Kling may be looking in the right place, but his world view dooms him to find the wrong answer.  He wants PSST and comparative advantage to save the free market.  The simple trade theory microeconomics of it dictate that everyone does what they are most efficient at doing and so there is no need to interfere.  The intellectual tradition of Ricardo is not so one dimensional.  The textbook model of comparative advantage is one that only has labor and a very simple, inert, returnless technology.  Once you add profits to the classical model things get a little less... natural.  Underlying the relations of capital and labor in the classical theory is a political economy.  Unlike the Marginalists' idea that labor and capital get paid their market determined marginal products for the classical theorists power relationships determine the rate of profit and the wage rate.  Notwithstanding the "natural" floor to the wage rate: Malthusian subsistence.  Milgate quotes an Adam Smith Kling has probably never heard of: "though in disputes [over wages] with their workmen, masters must generally have the advantage, there is however a certain rate below which it seems impossible to reduce for any considerable time, the ordinary wage of the lowest species of labour."[2]

Oh man, now we are nowhere near where Professor Kling wants to be, now we are in Marxian territory.  Marx comes out of the classical tradition and his theory of the business cycle in many ways is an attempt to fill in the distributional theory left by the earlier classicals.  Marx takes for granted that there is no wiggle room in which workers and capital can share in the surplus but rather offers a law of pure subsistence wages ground in power relationships not Malthusian population swings.

The classical theory of capital also does not anchor capital in its marginal product or in a long term full employment.  Employment is determined by the stock of capital but there is no mechanism that guarantees the full utilization of the capital stock will mean full employment.  Murry Milgate's book, which I have quoted heavily from is actually part of a strain of intellectual inquiry that has tried to ground Keynes' insights in a tradition other than the Marginalist school, whose market mechanisms cannot abide by a truly Keynesian longterm under-employment.  It is an intellectual movement touched off by Joan Robinson's simple challenge to the Marginalists of her generation to actually define what capital, the return to capital and the production function actually are.  A question to which Samuelson et al could not come up with a satisfactory answer.

I'm way ahead of myself here.  This is something I have only begun to explore myself.  This being a more complex issue than just appealing to an undergraduate sense of comparative advantage I fully admit this will take some time to sort out.  So let me slow down and propose a book club:

Robinson, Joan. The Production Function and the Theory of Capital. Review of Economic Studies Vol 21(2) 1953-1954

Walsh, Vivian and Harvey Gram Classical and Neoclassical Theories of General Equilibrium Oxford University Press, Oxford. 1980.

Sraffa.

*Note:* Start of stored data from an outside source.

Relaxed structures from a DFT study of these cases:
- an O vacancy with added N near the interface of amorphous HfO2 on amorphous InGaZn4O7
- an O vacancy near the interface of amorphous HfO2 on amorphous InGaZn4O7

They can include metastable forms and reference structures, such as a clean host or a free molecule. Learned potentials proposed many of the starting structures, and made any amorphous part.

A periodic cell (Ga11Hf40In11NO156Zn44, charge -1), relaxed in HSE06:
263
Lattice="11 0 0 0 11 0 0 0 26.5684" pbc="T T T"
O 4.391 8.591 0.129
O 10.948 7.098 0.552
O 2.938 6.467 0.661
In 1.468 2.503 0.834
O 6.771 8.942 0.913
O 9.714 9.48 0.886
Zn 0.157 10.771 1.045
Zn 7.344 7.077 1.1
O 6.164 5.526 1.321
Zn 5.909 1.762 1.412
Zn 2.859 8.354 1.439
O 1.284 4.46 1.457
O 1.859 9.949 1.495
O 5.16 10.951 1.508
In 7.981 10.482 1.569
O 10.869 1.57 2.017
Zn 4.422 6.028 1.972
Zn 3.32 0.057 2.149
Zn 10.167 7.907 2.179
O 7.83 1.406 2.284
O 2.629 1.861 2.456
Zn 5.53 9.129 2.492
O 5.418 3.192 2.591
O 8.893 4.103 2.691
Zn 6.914 4.352 2.705
Ga 9.306 2.343 2.762
O 8.431 7.223 2.781
O 4.223 7.798 2.886
Zn 1.484 5.163 3.195
O 3.464 5.401 3.603
O 7.039 9.938 3.57
Zn 0.993 1.837 3.706
In 3.745 3.196 3.722
O 0.12 6.49 3.664
O 10.257 9.158 3.922
O 3.97 10.59 4.012
In 9.042 5.69 4.123
Zn 5.771 0.197 4.409
O 1.734 3.516 4.422
Zn 8.21 8.663 4.423
O 9.964 1.872 4.5
O 7.089 4.874 4.625
Ga 3.604 7.025 4.618
O 2.183 8.351 4.583
Zn 10.137 10.934 4.723
Ga 0.402 7.94 4.775
O 5.02 2.071 5.04
O 1.267 0.3 5.09
Ga 2.729 10.027 5.168
Zn 6.369 3.361 5.5
O 8.281 7.186 5.665
O 5.04 7.381 5.712
Zn 1.049 4.683 5.889
O 10.043 4.954 5.856
Zn 9.569 3.055 6.096
Zn 6.521 6.147 6.084
O 8.885 10.413 6.101
O 2.384 6.091 6.213
O 5.993 10.836 6.396
Ga 1.189 1.351 6.64
O 0.086 7.936 6.579
O 7.771 2.417 6.731
Zn 4.681 1.318 6.776
Zn 5.305 8.953 6.837
Ga 7.671 0.504 6.937
O 0.477 3.001 6.915
O 5.353 4.508 6.89
O 3.274 9.499 6.885
In 9.457 6.573 7.319
O 2.857 1.125 7.381
Zn 10.182 9.58 7.354
Zn 3.716 5.344 7.468
Zn 2.006 7.692 7.549
O 0.082 0.33 7.696
O 7.617 5.553 7.982
In 6.569 3.694 8.438
O 6.264 8.345 8.433
O 5.238 2.045 8.51
Ga 2.678 10.477 8.48
O 7.68 0.269 8.743
Zn 0.642 3.909 8.708
O 10.66 5.577 8.722
O 9.357 8.414 8.726
O 3.482 6.903 8.769
O 1.438 9.139 8.831
O 2.6 4.178 8.909
Zn 3.321 2.391 9.209
Ga 0.253 0.954 9.43
Zn 5.748 0.543 9.612
In 6.75 6.508 9.614
O 4.191 10.265 9.616
Zn 4.565 8.324 9.701
O 2.054 0.823 9.802
O 10.696 2.623 9.816
In 7.685 9.369 9.829
O 5.357 4.954 10.043
In 10.886 8.976 10.249
Zn 8.28 1.39 10.417
O 7.377 3.161 10.399
In 3.298 5.569 10.428
O 10.096 10.926 10.357
Ga 10.297 5.952 10.46
O 8.455 6.129 10.867
O 6.247 8.047 10.942
O 4.063 2.153 11.039
O 0.546 7.175 10.981
O 6.936 0.042 11.093
Zn 5.574 3.394 11.366
In 3.333 0.053 11.539
O 8.986 8.899 11.484
Zn 8.464 4.297 11.635
O 3.738 7.356 11.56
O 10.492 4.606 11.721
Zn 10.794 2.667 11.777
O 1.566 9.949 11.932
Zn 2.023 8.085 12.072
O 2.449 4.736 12.165
Zn 9.448 10.665 12.232
O 9.108 1.652 12.284
Zn 2.792 2.74 12.442
Zn 8.251 7.426 12.516
O 4.75 9.83 12.546
Ga 5.157 8.035 12.601
Zn 6.395 10.831 12.941
O 1.052 1.917 12.992
Zn 0.659 5.488 13.08
O 5.164 3.991 13.189
O 3.776 0.989 13.443
O 6.497 7.021 13.417
O 8.199 4.132 13.553
O 1.381 7.24 13.666
Zn 1.044 10.939 13.706
O 6.585 1.627 13.811
Ga 8.296 2.307 13.856
Zn 3.523 5.029 13.858
O 9.507 6.721 13.877
O 10.195 10.041 13.885
Zn 6.488 5.093 13.988
Zn 10.725 8.173 14.274
O 7.184 9.597 14.259
O 2.977 3.147 14.463
O 10.946 4.325 14.621
O 4.512 8.255 14.615
Zn 4.067 10.304 14.596
Hf 4.85 2.239 14.71
O 2.183 9.838 14.907
Hf 1.136 2.745 15.035
O 9.299 1.557 15.188
Hf 9.287 5.305 15.329
Hf 2.553 7.72 15.36
Hf 8.729 10.358 15.378
N 3.074 5.81 15.514
Hf 6.506 7.859 15.51
O 0.919 0.923 15.641
O 7.275 5.913 15.602
O 4.774 0.7 16.03
O 5.149 3.772 16.06
O 0.607 8.002 16.096
O 8.448 8.376 16.117
O 8.222 3.802 16.247
O 7.537 0.488 16.565
O 10.219 10.036 16.64
Hf 1.296 10.284 16.845
O 1.819 3.328 16.861
O 5.458 6.595 17.043
O 5.838 9.128 16.959
Hf 3.37 4.681 17.132
O 9.822 6.048 17.125
Hf 8.748 2.1 17.218
O 2.891 8.745 17.161
Hf 6.6 4.728 17.378
Hf 10.083 8.055 17.433
Hf 5.843 0.066 17.668
O 1.932 0.685 18.088
O 10.254 3.519 18.077
Hf 4.459 7.918 18.16
O 10.131 1.043 18.323
O 7.253 2.844 18.33
Hf 0.908 2.293 18.528
O 4.914 4.268 18.524
O 3.028 6.231 18.45
O 0.337 9.356 18.622
O 7.699 5.822 18.774
O 8.755 8.642 18.927
O 7.468 0.242 19.03
O 4.723 9.863 18.96
O 5.088 1.474 19.216
Hf 9.569 5.103 19.204
O 2.3 3.773 19.285
O 0.303 6.814 19.367
Hf 9.339 10.592 19.565
O 5.613 7.421 19.838
Hf 4.188 3.221 20.081
Hf 1.85 5.651 20.133
Hf 7.194 1.961 20.304
Hf 7.651 7.646 20.28
O 8.639 3.612 20.385
Hf 1.045 8.74 20.367
O 0.609 1.967 20.531
O 2.384 10.281 20.575
Hf 4.346 10.942 20.557
O 10.922 4.646 20.763
O 2.697 7.551 20.751
O 8.961 1.095 20.853
O 8.976 6.38 20.956
O 10.857 10.305 21.044
O 5.893 3.374 21.126
O 3.325 1.636 21.176
O 3.588 4.981 21.229
O 8.338 9.488 21.295
O 6.147 0.491 21.434
Hf 9.991 2.71 21.575
Hf 4.689 7.34 21.674
Hf 1.575 0.694 21.834
O 4.71 9.409 21.891
O 10.952 7.948 22.068
O 6.707 7.947 22.157
O 1.393 5.879 22.35
Hf 10.216 5.861 22.477
O 7.86 2.504 22.688
O 5.763 5.853 22.66
Hf 6.598 10.001 22.696
Hf 9.884 9.829 22.845
O 10.836 1.118 22.952
O 1.734 3.209 22.961
Hf 6.54 4.031 22.977
O 1.598 9.703 23.009
O 10.3 3.901 23.211
Hf 2.95 4.634 23.16
O 3.583 7.239 23.381
Hf 1.559 7.683 23.429
O 8.283 5.451 23.458
O 4.623 3.451 23.641
O 8.278 10.844 23.566
O 2.366 0.956 23.781
O 8.845 8.226 23.781
Hf 7.109 7.047 24.092
O 5.725 0.573 24.242
Hf 0.531 2.44 24.484
O 10.983 6.705 24.485
O 6.068 8.867 24.498
Hf 7.757 1.471 24.646
O 10.764 9.66 24.753
Hf 4.058 1.846 24.853
Zn 9.131 4.102 24.898
O 2.477 5.633 24.88
O 7.17 3.539 24.976
Hf 1.828 10.404 24.992
O 9.537 2.069 25.118
O 5.6 6.099 25.266
O 2.149 8.386 25.257
Hf 3.904 7.132 25.476
O 2.39 2.877 25.579
Hf 9.857 8.071 25.635
O 10.985 4.082 25.739
O 3.659 10.99 25.752
O 8.194 6.979 25.91
O 0.819 0.861 26.05
Hf 5.558 10.154 26.054
O 7.277 0.36 26.316
Zn 5.895 4.374 26.262
O 5.088 2.58 26.381
Hf 1.084 5.627 26.39

A periodic cell (Ga11Hf40In11NO156Zn44, charge +4, net moment 1 μB), relaxed in HSE06:
263
Lattice="11 0 0 0 11 0 0 0 26.5684" pbc="T T T"
O 4.398 8.579 0.079
O 2.932 6.428 0.641
O 10.93 7.102 0.596
In 1.467 2.545 0.817
O 9.701 9.487 0.93
O 6.731 8.974 0.954
O 1.888 9.987 1.146
Zn 0.102 10.812 1.074
Zn 7.338 7.134 1.155
O 1.226 4.476 1.441
O 6.163 5.589 1.363
Zn 2.854 8.358 1.387
Zn 5.989 1.736 1.456
O 5.149 10.984 1.495
In 7.97 10.476 1.615
O 10.851 1.587 2.004
Zn 4.396 6.025 1.982
Zn 3.293 0.07 2.058
Zn 10.149 7.894 2.225
O 7.814 1.403 2.321
O 2.608 1.859 2.42
O 5.351 3.232 2.466
Zn 5.483 9.163 2.531
O 8.861 4.111 2.672
Zn 6.885 4.346 2.709
Ga 9.293 2.361 2.76
O 8.406 7.237 2.824
O 4.165 7.817 2.842
Zn 1.452 5.157 3.188
O 3.437 5.402 3.597
O 7.006 9.939 3.599
Zn 0.972 1.843 3.689
In 3.726 3.194 3.686
O 0.082 6.467 3.684
O 10.233 9.149 3.937
O 3.937 10.57 3.94
In 9.021 5.672 4.127
Zn 5.729 0.214 4.391
O 1.723 3.507 4.412
Zn 8.174 8.636 4.426
O 9.937 1.87 4.488
O 2.136 8.344 4.535
O 7.064 4.861 4.609
Ga 3.566 7.048 4.565
Zn 10.103 10.936 4.694
Ga 0.366 7.919 4.788
O 1.248 0.295 5.046
O 5.012 2.077 5
Ga 2.697 10.02 5.11
Zn 6.366 3.35 5.495
O 8.236 7.167 5.696
O 4.993 7.374 5.684
Zn 0.996 4.65 5.869
O 10.002 4.932 5.876
Zn 6.488 6.15 6.036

Piero. Production of Commodities by Means of Commodities. Cambridge University Press, Cambridge, 1960.

I'm calling it a book club because I have not fully digested these books though I do see the challenge to the marginalist orthodoxy which I feel has reached its natural conclusion in General Equilibrium models in which there is not even a difference between the long run and the short run.  I don't think a return to the classicals is a panacea or should replace marginalist thinking entirely  but I do think it is a legitimate way of looking at the economics we have all been taught from the outside.  As well, while most economists seem to find indeterminacy terrifying I think the lack of a clear theory of distribution of income is kind of attractive in a post industrial world where labor does not share in productivity gains.

The Blogosphere is faster than I am.

So there are a couple of things I want to address.  First, what modeling PSST means.

Arnold Kling:

Instead, I think that the right tools to use for macro are the two-country, two-good models of international trade. The "two countries" could be two sectors within an economy. The agricultural sector and the urban sector. The housing sector and the non-housing sector. And, of course, there are many more than two sectors. But just talking about two sectors is a big improvement over the GDP factory.

The problem here is that the two good two country model is absolutely not the right model for macro.  I mean, if you want to enshrine an uber efficiency of markets then yeah two goods/two countries will work.  Ignoring the question of what two goods and what two sectors, there is an additional sleight of hand here because if you try to model say three goods and three countries with Ricardian comparative advantage you get inefficient outcomes [3]  though you can get around this problem to a degree by proposing an infinite continuum of goods [4].  This actually brings me to my next point.  I disagree with Noah (and agree with Brad Delong--sort of--on this point) that you need an overly complex model to make this work.  You can probably model fairly effectively with an infinite amount of "i"s and "j"s.  Alternatively, a comparative advantage theory is not mutually exclusive with, say, sectors that produce C, G, I and EX.  Actually, come to think of it, I would be fine with a two sector comparative advantage model if Kling would concede gains from trade between a government sector and a not-government sector.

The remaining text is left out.